S2 E8 The Constitution Should not be Reclaimed with Samuel Moyn

April 25, 2023 Season 2 Episode 8
Peaceful Political Revolution in America
S2 E8 The Constitution Should not be Reclaimed with Samuel Moyn
Show Notes

Welcome back to the Peaceful Political Revolution in America podcast.


In America, "We The People" are the constituent power, "the actor which always remains outside the government" as Seyes defined it. Or, as James Wilson put it, the people are simply "above" their Constitutions of government. The framers were well aware the people were watching. They were very clear the legitimacy of the government came from the consent of the governed. That is what made our framers revolutionaries, and why our Constitution is so remarkable. But, how do the people, if ever necessary,  improve or replace their constitutions of government?

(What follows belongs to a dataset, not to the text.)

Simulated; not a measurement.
{"formula": "Nb2CAs", "space_group": "P6_3/mmc", "property": "sound speeds, the Debye temperature, and rough estimates of the thermal conductivity", "method": {"name": "Christoffel's equation for sound, starting from the crystal as relaxed in optB86b-vdW", "program": "VASP 6.6.1", "run_in": "optB86b-vdW", "by_quantity": ["Debye temperature, longitudinal speed of sound, transverse speed of sound: optB86b-vdW, from the elastic constants"], "in_general": "The elastic constants, from strained cells in the ground state's own method, give the speeds and the Debye temperature. Cahill's model gives the conductivity of a glass, and Slack's formula a rough one for the crystal, with no scattering calculated and the anharmonicity guessed from Poisson's ratio. In our test on 51 measured crystals, with r²SCAN's elastic constants, Slack's was typically off by a factor of 2.6, either way. The ground state's own program gives the stresses. Our own scripts fit the elastic constants to them, and apply the published formulas."}, "values": {"longitudinal_sound_speed_of_a_polycrystal_in_km/s": 6.94, "shear_sound_speed_of_a_polycrystal_in_km/s": 3.98, "Debye_mean_of_the_sound_speeds_in_km/s": 4.39, "highest_sound_speed_in_any_direction_in_km/s": 7.36, "lowest_sound_speed_in_any_direction_in_km/s": 3.37, "acoustic_impedance_of_a_polycrystal_in_MRayl": 55.0, "Debye_temperature_from_the_elastic_constants_in_K": 539, "least_lattice_thermal_conductivity_at_300_K_by_Cahill's_model_in_W/(m_K)": 1.16, "lattice_thermal_conductivity_at_300_K_by_Slack's_formula_in_W/(m_K)": null}, "structure": {"cell": {"a": 3.325, "c": 11.928}, "sites": [["Nb", "4f", "1/3", "2/3", 0.5943], ["C", "2a", 0, 0, 0], ["As", "2c", "1/3", "2/3", 0.25]], "relaxed_in": "optB86b-vdW", "starting_structure": "a calculated one from the Materials Project"}, "notes_on_the_results": {"notes": ["Sound, from the elastic constants by VASP's optB86b-vdW: in a polycrystal 6.94 km/s lengthwise and 3.98 in shear, from a bulk modulus of 214 GPa, a shear modulus of 126 GPa and a density of 7.93 g/cm³. Its acoustic impedance is 55.0 MRayl.", "The three waves' speeds in km/s are 6.56, 4.68 and 3.77 along a; 6.65, 4.68 and 4.68 along c. Over all directions they range from 3.37 to 7.36.", "Debye temperature: 539 K, from a mean speed of 4.39 km/s, which is over the single crystal's directions and weights the slowest waves most.", "Cahill's model gives 1.16 W/(m K) at 300 K for the conductivity that its lattice would have as a glass, which is roughly the least that it could have.", "In optB86b-vdW it is a metal, whose electrons carry and scatter heat, so Slack's estimate is left out."]}, "run_times": {"this_calculation": ["The learned potential PET-OMat, finite-difference Hessian to precondition DFT's relaxation, 4 runs (8 atoms): 11 to 12 s each on 4 vCPUs (AMD EPYC), summing to 47 s.", "VASP, optB86b-vdW relaxation in a fixed cell for the elastic constants, 4 runs (8 atoms, 2,400 k-points): from 7.2 min to 39 min (both of those: 3 steps) on 16 vCPUs, summing to 85 min.", "Together these used 23 vCPU-hours."]}}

It is true the peaceful transfer of power is the hallmark of any democracy, however, even more significant is the peacefultransition from one political system to another. All the framers understood this would be necessary, sooner or later. After all, this was the revolutionary example they were leaving to posterity. It is a lesson we should not take for granted. As Americans, we should all take great pride in and be humbled by this achievement. Without the peaceful exercise of the right to establish, abolish, or simply improve our form of government, there is little left of our democracy.


As Sergio Verdugo points out however, many kinds of political actors may have a motivation for co-opting this power and for using it to their own advantage. Nevertheless, Thomas Paine, Thomas Jefferson, George Washington, and according to Christian Fritz, the author of American Sovereigns,
most Americans in the 18th century believed this power was the people's power, theirs alone to invoke. So, how and why could it be taken from them, even used against them?

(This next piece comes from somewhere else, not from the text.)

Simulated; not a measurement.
{"formula": "RbCuGa2Br8", "space_group": "P-3", "property": "electric field gradients and quadrupole couplings", "method": {"name": "r²SCAN+rVV10", "program": "dft", "known_error": "In our tests on 74 crystals, 83 quadrupole couplings of various elements lay typically 10% from the measured ones, and within 25% four times in five, though small ones can be far off."}, "notes": ["The gradients are for atoms at rest. Vzz is the tensor's principal value of largest size. A coupling is the size of eQVzz/h, for the isotope's tabulated quadrupole moment Q (Stone, IAEA, INDC(NDS)-0833, 2021). A site's number counts its element's sites in the structure's order.", "The remaining notes are on the crystal's structure and ground state.", "r²SCAN binds monovalent Cu in halides too weakly against divalent Cu and the metal, by 0.3 to 0.5 eV for each Cu atom in our tests against measurement. So it makes the real CuCl, CuBr and CuI unstable, and halides with less Cu too stable.", "r²SCAN+rVV10 puts Cu's and Ag's filled d levels too high, so such a compound's gap is typically 1 to 2 eV too narrow, and can close."], "values": {"sites": {"Rb": {"Vzz_1e21_V_per_m2": 0.006, "asymmetry": 0.0, "isotope": "87Rb", "quadrupole_coupling_size_MHz": 0.019, "highest_NQR_line_MHz": 0.009}, "Cu": {"Vzz_1e21_V_per_m2": -0.62, "asymmetry": 0.0, "Vzz_axis": "along c", "isotope": "63Cu", "quadrupole_coupling_size_MHz": 3.27, "highest_NQR_line_MHz": 1.64}, "Ga": {"Vzz_1e21_V_per_m2": -0.38, "asymmetry": 0.0, "isotope": "69Ga", "quadrupole_coupling_size_MHz": 1.58, "highest_NQR_line_MHz": 0.792}, "Br1": {"Vzz_1e21_V_per_m2": 37.3, "asymmetry": 0.0, "isotope": "79Br", "quadrupole_coupling_size_MHz": 278, "highest_NQR_line_MHz": 139}, "Br2": {"Vzz_1e21_V_per_m2": 37.6, "asymmetry": 0.24, "isotope": "79Br", "quadrupole_coupling_size_MHz": 281, "highest_NQR_line_MHz": 142}}}, "structure": {"cell": {"a": 6.591, "c": 9.33}, "sites": [["Rb", "1a", 0, 0, 0], ["Cu", "1b", 0, 0, 0.5], ["Ga", "2d", "1/3", "2/3", 0.2559], ["Br", "2d", "1/3", "2/3", 0.0053], ["Br", "6g", -0.0024, 0.3223, 0.3318]], "relaxed_in": "r²SCAN+rVV10", "starting_structure": "a calculated one from the Alexandria database"}, "ground_state": {"method": "r²SCAN+rVV10", "program": "dft", "energy_above_hull_meV_per_atom": 23, "magnetic_order": "none"}, "notes_on_the_results": {"notes": ["By Löwdin's projections, Cu's d orbitals hold 9.90 electrons, and dxy + dx²−y² − (dxz + dyz)/2 − dz² is 0.00, with z along the axis of Vzz. These counts move charge from anions to cations, so they compare only between sites with like neighbours, and to about 0.03 electron. A positive imbalance makes Vzz more positive, but uneven p orbitals, which aren't counted, often outweigh it."]}, "run_times": {"this_property": ["r²SCAN+rVV10 single point with electric field gradients (12 atoms, 150 k-points): 16 s on 16 vCPUs (Intel Xeon).", "r²SCAN+rVV10 single point (12 atoms, 150 k-points): 13 s on 16 vCPUs (Intel Xeon).", "Together these used 7.7 vCPU-minutes."]}}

This question remains one of the most critical questions of our time, as more and more scholars and "political actors" begin to assert that our Constitution is broken, and should be changed if not entirely replaced. How that is done matters. 

People like Mark Levin and Donald Trump think we should be afraid of our government. “Stand back and stand by,” for now, but what happens tomorrow? They believe the deep state is the enemy, not the Constitution. They project a dystopian vision of our society, as do many liberals on the other fringe, and the control for power is far from over. If Americans think their political system has run amock, why are they not calling for a peaceful transition to a new and improved democracy? After all, this is what the framers did,  and it is how our democracy was intended to work.

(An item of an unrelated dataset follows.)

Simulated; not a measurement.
{"formula": "MnFe3V2(PO4)6", "space_group": "P1", "property": "band gap", "method": {"name": "HSE06, without phonons or spin–orbit coupling", "program": "dft", "known_error": "In our tests on 44 magnetic insulators of 3d metals, HSE06 missed the measured gap, mostly an edge of absorption, by 0.7 eV on average, and was usually too wide."}, "notes": ["The least direct gap is taken within one spin.", "HSE06's band edges were sought on its k-mesh, at points where the ground state's bands lie at or near their edges, and where its own levels pointed to a narrower gap. So a place that symmetry doesn't fix is usually taken from those bands, and is only rough.", "Excitations within a partly filled d shell can absorb light far below this gap.", "Coordinates of k are in the reciprocal axes of the conventional cell.", "The remaining notes are on the crystal's structure and ground state.", "r²SCAN+U can choose the wrong magnetic order, or give one to a crystal that really has none.", "With a U, an order of the d orbitals can distort a crystal far more than it really does."], "caution": "The crystal's structure or ground state is in some doubt; see the notes after the results.", "values": {"band_gap_eV": 3.07, "gap_type": "indirect, but nearly direct", "valence_top_at": "zone-boundary point k = (0, 0.5, 0)", "conduction_bottom_at": "zone-boundary point k = (0, 0.5, 0.5)", "least_direct_gap_eV": 3.09, "least_direct_gap_at": "near k = (0.02, 0.33, 0.31)", "sizes_of_the_largest_moments_within_atomic_spheres_μB": {"Fe": 4.0, "Mn": 3.27, "V": 1.59}}, "structure": {"cell": {"a": 8.224, "b": 8.346, "c": 8.454, "alpha": 61.13, "beta": 62.06, "gamma": 62.22}, "sites": [["Mn", "1a", 0, 0, 0], ["Fe", "1a", 0.2168, 0.206, 0.2048], ["Fe", "1a", 0.5085, 0.4968, 0.5016], ["Fe", "1a", 0.7171, 0.7073, 0.7038], ["V", "1a", 0.3616, 0.3531, 0.3539], ["V", "1a", 0.8625, 0.8513, 0.851], ["P", "1a", 0.1122, 0.3993, 0.8061], ["P", "1a", 0.3145, 0.898, 0.5992], ["P", "1a", 0.4053, 0.8077, 0.1022], ["P", "1a", 0.6126, 0.305, 0.9039], ["P", "1a", 0.81, 0.1028, 0.4036], ["P", "1a", 0.9121, 0.6046, 0.3052], ["O", "1a", 0.0401, 0.2402, 0.8499], ["O", "1a", 0.1082, 0.9076, 0.7459], ["O", "1a", 0.1171, 0.4514, 0.2883], ["O", "1a", 0.1863, 0.3574, 0.9596], ["O", "1a", 0.2492, 0.8532, 0.026], ["O", "1a", 0.2647, 0.4168, 0.605], ["O", "1a", 0.3027, 0.1032, 0.4466], ["O", "1a", 0.3628, 0.9603, 0.1757], ["O", "1a", 0.3674, 0.7456, 0.5206], ["O", "1a", 0.4175, 0.6034, 0.2571], ["O", "1a", 0.4579, 0.2876, 0.1033], ["O", "1a", 0.4646, 0.8539, 0.6819], ["O", "1a", 0.5437, 0.347, 0.7466], ["O", "1a", 0.6044, 0.2584, 0.4222], ["O", "1a", 0.6109, 0.7936, 0.9504], ["O", "1a", 0.6867, 0.4603, 0.8627], ["O", "1a", 0.7572, 0.5318, 0.3398], ["O", "1a", 0.7706, 0.1021, 0.9176], ["O", "1a", 0.7981, 0.9468, 0.6065], ["O", "1a", 0.8441, 0.0313, 0.2561], ["O", "1a", 0.8676, 0.6706, 0.4628], ["O", "1a", 0.9268, 0.7648, 0.1035], ["O", "1a", 0.956, 0.6013, 0.7918], ["O", "1a", 0.967, 0.1789, 0.3593]], "relaxed_in": "r²SCAN+U (U = 1.7 eV on Mn, 2.5 eV on Fe and 1 eV on V)", "starting_structure": "a calculated one from the Materials Project"}, "ground_state": {"method": "r²SCAN+U", "program": "dft", "energy_above_hull_meV_per_atom": 54, "band_gap_eV": 1.49, "magnetic_order": "ferrimagnetic"}, "notes_on_the_results": {"notes": ["Both edges belong to the minority spin.", "The remaining notes are on the crystal's structure and ground state.", "The crystal's relaxation began in space group R3 with 36 atoms in the primitive cell, and didn't keep that symmetry."]}, "run_times": {"this_property": ["HSE06 single point with band energies (36 atoms, 3×3×3 k-mesh, bands at 9 k-points, spin-polarised): 2.1 min on 32 vCPUs (AMD EPYC)."]}}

The question of legitimacy is the first and last question we must answer. Who has the power to alter and replace our basic law, and how does that power organize to express itself so that Americans might agree to establish a new constitution and replace our broken political system with one that works?


In his recent op-ed in the NYTimes, Samuel Moyn and Ryan
  Doerfler argue that our Constitution should not be reclaimed and that we should also reclaim America from what is referred to as constitutionalism. These ideas and these terms are not all that familiar to most Americans, yet they are the sort of ideas and words that may empower America to become a full and effective democracy.


Samuel Moyn is Chancellor Kent Professor of Law and History at Yale University. He received a doctorate in modern European history from the University of California-Berkeley in 2000, and a law degree from Harvard University in 2001. He came to Yale from Harvard University, where he was Jeremiah Smith, Jr. Professor of Law and Professor of History. Before this, he spent thirteen years in the Columbia University history department, where he was most recently James Bryce Professor of European Legal History.